Wednesday, September 06, 2006

Is Princess Aiko's loss Japan's gain?

National rejoicing greeted the birth of a male heir to the Japanese Chrysanthemum throne today. The first male born to the family since 1965. The birth of the unnamed prince effectively ends any move to revise the succession laws to allow Princess Aiko, the only child of the Crown Prince and Princess of Japan to succeed. Of course it is certainly politically correct for politicians to say that the debate will continue, paying lip service to the female population of Japan, who today had further confirmation of the inequality of their sex. However, tradition trumps change and progress.

When Princess Aiko was born in 2001, eight years after the marriage of her parents, it sparked a succession crisis which seemed inevitable until it was announced in February that Princess Kiko, wife of the second son of the Emperor was pregnant with her third child. Princess Aiko as a female could not, according to the present succession laws, succeed to the throne.

Thankfully Aiko, at four years old, is too young to fully realize what she's lost. The opportunity to make a change. To be a symbol of equality to Japanese women. Her parents may be relieved that she doesn't have to shoulder the burden of such a lofty position, but as the first and only child of the Crown Prince and Princess she has been deprived of a birthright otherwise denied to her because of her sex.

Should this new child have been a girl, Aiko might still have had a chance. Now we can only wonder what might have been. The new prince is now third in line to the throne, behind his uncle, the Crown Prince and his father. The status quo has been maintained and traditionalists can breathe a sigh of relief until the next generation. One thing is for certain, we have not heard the last of this issue.

© Marilyn Braun 2006


Anonymous said...

Sad that in today's world the Japanese are ahead with technology and backwards when it comes to sex and equality for woman.

Anonymous said...

As an American, it is fascinating to me a country that still has issues with succession to the throne, based on the gender of a child.

What I would normally take for granted, I find it amazing just how big of a country altering change a female successor to the throne would be.

It's said to think of what Princess Aiko has missed out on, and the opportunity for change that was taken her, before she was old to even defend her right to it.

Kappa no He said...

I think it is all very suspicious myself. Kiko was so pressured into this pregnancy. And I can't help thinking the Japanese believe that their country was founded by a woman, Amaterasu. What happened?

Talia said...

Trudie said...
Sad that in today's world the Japanese are ahead with technology and backwards when it comes to sex and equality for woman.

Well said, Trudie. I feel saddest for the mother. I wonder if she has much intellectual stimulation? It must be heartbreaking for her that her role in life now is one of egg donor rather than using her intelligence and skills.

Perhaps that's just me. I personally couldn't be satisfied with that life. It sounds so limiting.

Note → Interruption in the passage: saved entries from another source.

Calculated properties

Within HSE06 on r2SCAN+rVV10 geometries, Ca-doped tetragonal (P42/nmc) HfO2 with Ca on 3.12% of cation sites and compensating vacancies on 1.56% of O sites (clamped to the polar phase's (111) plane at -1% biaxial strain, in its own lowest orientation, one quasi-random Hf31CaO63 cell) (remark: not checked against measurements; the tetragonal cell is distorted, and is tetragonal only on average) is found to have a calculated band-gap energy (counting any defect levels) of 5.94 eV.
Within rev-vdW-DF2, 4-layer WS2 with AbA BcB CaC BcB stacking (sites lettered from the bottom, anions in capitals) (remark: not checked against measurements) is found to have a calculated band-gap energy of 1.12 eV.
an antiparallel-stacked heterobilayer of ZrSe2 atop GaSe with the stacking sequence AbbA BaC (sites lettered from the bottom, anions in capitals, strained to a common lattice) was studied in HSE06 on r2SCAN+rVV10 geometries (remark: not checked against measurements), where its calculated band-gap energy equals 1.10 eV.
tetragonal (P42/nmc) HfO2 with uncompensated vacancies on 3.12% of the O sites (clamped to the polar phase's (111) plane at 0% biaxial strain, in its own lowest orientation, Hf32O62 cell) was studied in HSE06 on r2SCAN+rVV10 geometries (remark: not checked against measurements), where its calculated band-gap energy (counting any defect levels) equals 1.98 eV.
a (110) superlattice of rutile TiO2 and HfO2 (1 and 1 cation planes in turn, stress-free, space group Pm) was studied in DD-PBE0 on r2SCAN+rVV10 geometries (remark: not checked against measurements), where its calculated band-gap energy equals 4.04 eV.
antipolar Pbca-ZrO2 with 6.25% O-site vacancies that are not charge-compensated (stress-free, Zr32O60 cell) was studied in DFT (LDA) (remark: not checked against measurements), where its calculated band-gap energy (counting any defect levels) equals 0.95 eV.
Within DFT (LDA), antipolar orthorhombic Pbca ZrO2 with cation fractions of 6.25% gallium and 6.25% niobium (stress-free, one quasi-random Zr28Ga2Nb2O64 cell) (remark: not checked against measurements) is found to have a calculated band-gap energy (counting any defect levels) of 3.17 eV.
Within HSE06 on r2SCAN+rVV10 geometries, wurtzite AlN with Ca on 12.5% of the cation sites and Hf on 12.5% of the cation sites (stress-free, one quasi-random Al36Ca6Hf6N48 cell, lowest unconstrained path found for polarization reversal in 48 formula units) is found to have a calculated band-gap energy (at the transition state) of 3.35 eV.
wurtzite-type AlN with indium substituted on 8.33% of the cation sites ((0001) film at +2% biaxial strain, one quasi-random Al44In4N48 cell) was studied in DFT-r2SCAN (remark: the same calculation in HSE06 missed its lab check), where its calculated band-gap energy (counting any defect levels) equals 3.69 eV.
polar orthorhombic (space group No. 29) Hf0.5Zr0.5O2 co-substituted with La (6.25% of cation sites) and Sc (6.25% of cation sites) plus compensating O-site vacancies (3.12% of O sites) (stress-free, one quasi-random Hf14Zr14La2Sc2O62 cell, lowest unconstrained path found for polarization reversal in 32 formula units) was studied in HSE06 on r2SCAN+rVV10 geometries (remark: the polar phase is strongly distorted), where its calculated band-gap energy (at the transition state) equals 4.79 eV.
perovskite-phase SrTiO3 with Hf occupying 1 of the Ti sites in 4 formula units ((001) film at -2% biaxial strain, space group P4) was studied in DD-PBE0 on r2SCAN+rVV10 geometries (remark: not checked against measurements; for one orientation of the dopants), where its calculated band-gap energy equals 3.76 eV.
Within HSE06 on r2SCAN+rVV10 geometries, AlN:Mg,Ta (25 and 12.5 cat%, respectively), layered hexagonal structure with the layers fixed flat (stress-free, one quasi-random Al30Mg12Ta6N48 cell) (remark: this method missed its lab check) is found to have a calculated band-gap energy (counting any defect levels) of 1.99 eV.
Within DFT-r2SCAN, polar orthorhombic (Pca21) Hf0.5Zr0.5O2 with Ge on 6.25% of the cation sites (clamped to the polar phase's (001) plane at -2% biaxial strain, in its own lowest orientation, one quasi-random Hf15Zr15Ge2O64 cell) (remark: not checked against measurements) is found to have a calculated band-gap energy (counting any defect levels) of 4.37 eV.
Within DFT-r2SCAN, Mg-substituted Pbca HfO2 (antipolar orthorhombic), Mg/(all cations) = 3.12%, compensating O vacancy site fraction = 1.56% (clamped to the polar phase's (111) plane at +1% biaxial strain, in its own lowest orientation, one quasi-random Hf31MgO63 cell) (remark: not checked against measurements) is found to have a calculated band-gap energy (counting any defect levels) of 4.38 eV.
polar orthorhombic (space group No. 29) Hf0.5Zr0.5O2 co-substituted with Gd (6.25% of cation sites) and Ge (3.12% of cation sites) plus compensating O-site vacancies (1.56% of O sites) (stress-free, one quasi-random Zr15Hf14Gd2GeO63 cell, uniform polarization reversal with oxygen crossing the cation planes, through Pbcm) was studied in HSE06 on r2SCAN+rVV10 geometries (remark: 4f levels left out), where its calculated band-gap energy (at the transition state) equals 5.02 eV.
antipolar orthorhombic (Pbca) Hf0.5Zr0.5O2 with Al on 6.25% of the cation sites and compensating vacancies on 1.56% of the O sites (clamped to the polar phase's (001) plane at +3% biaxial strain, in its own lowest orientation, one quasi-random Hf15Zr15Al2O63 cell) was studied in HSE06 on r2SCAN+rVV10 geometries (remark: not checked against measurements), where its calculated band-gap energy (counting any defect levels) equals 5.23 eV.
TiO2 crystallized in the anatase phase ((100) film at -1% biaxial strain, space group Imma) was studied in DD-PBE0 on r2SCAN+rVV10 geometries (remark: not checked against measurements), where its calculated band-gap energy equals 3.48 eV.
Within DFT-HSE06, Hf0.5Zr0.5O2 (polar orthorhombic, No. 29) doped with La and P on 6.25% and 6.25% of the cation sites respectively (stress-free, one quasi-random Hf14Zr14La2P2O64 cell) (remark: not checked against measurements; the polar phase is strongly distorted; a more distorted form of the stress-free polar phase is lower) is found to have a calculated band-gap energy (counting any defect levels) of 5.36 eV.
wurtzite-type GaN with indium substituted on 8.33% of the cation sites ((0001) film at 0% biaxial strain, one quasi-random Ga44In4N48 cell) was studied in DFT-PBEsol (remark: the same calculation in HSE06 missed its lab check), where its calculated band-gap energy (counting any defect levels) equals 1.60 eV.
wurtzite GaN with Zn on 18.8% of the cation sites and compensating vacancies on 6.25% of the N sites (stress-free, one quasi-random Ga39Zn9N45 cell) was studied in HSE06 on r2SCAN+rVV10 geometries (remark: this method missed its lab check), where its calculated band-gap energy (counting any defect levels) equals 1.55 eV.
Ca-Ta co-doped wurtzite GaN with 16.7% Ca and 8.33% Ta on the cation sites (stress-free, one quasi-random Ga36Ca8Ta4N48 cell, lowest unconstrained path found for polarization reversal in 48 formula units) was studied in HSE06 on r2SCAN+rVV10 geometries, where its calculated band-gap energy (at the transition state) equals 2.45 eV.
tetragonal HfO2:Ce (P42/nmc, Ce at 37.5% of cations) (stress-free, one quasi-random Hf20Ce12O64 cell) was studied in HSE06 on r2SCAN+rVV10 geometries (remark: not checked against measurements; the tetragonal cell is distorted, and is tetragonal only on average), where its calculated band-gap energy (counting any defect levels) equals 3.73 eV.
Within HSE06 on r2SCAN+rVV10 geometries, lanthanum-doped HfO2 in the polar Pca2_1 phase, La on 6.25% of cation sites with compensating V_O on 1.56% of O sites ((001) film at -2% biaxial strain, one quasi-random Hf30La2O63 cell) (remark: not checked against measurements) is found to have a calculated band-gap energy (counting any defect levels) of 5.13 eV.
Within HSE06 on r2SCAN+rVV10 geometries, polar orthorhombic (Pca21) ZrO2 with Gd on 3.12% of the cation sites and Nb on 3.12% of the cation sites (stress-free, one quasi-random Zr30GdNbO64 cell, uniform polarization reversal with oxygen crossing the cation planes, through Pbcm) (remark: 4f levels left out) is found to have a calculated band-gap energy (at the transition state) of 4.80 eV.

I think Princess Aiko is lucky. She won't have to spend her entire life attending official functions. I doubt she'll get much freedom but she may not get so much pressure to marry and produce an heir at the earliest opportunity.

Anonymous said...

I also find it interesting that a country so technologically ahead is still behind in this area.

I wonder how the Japanese people feel about it. Do they see this as much of an issue as we do?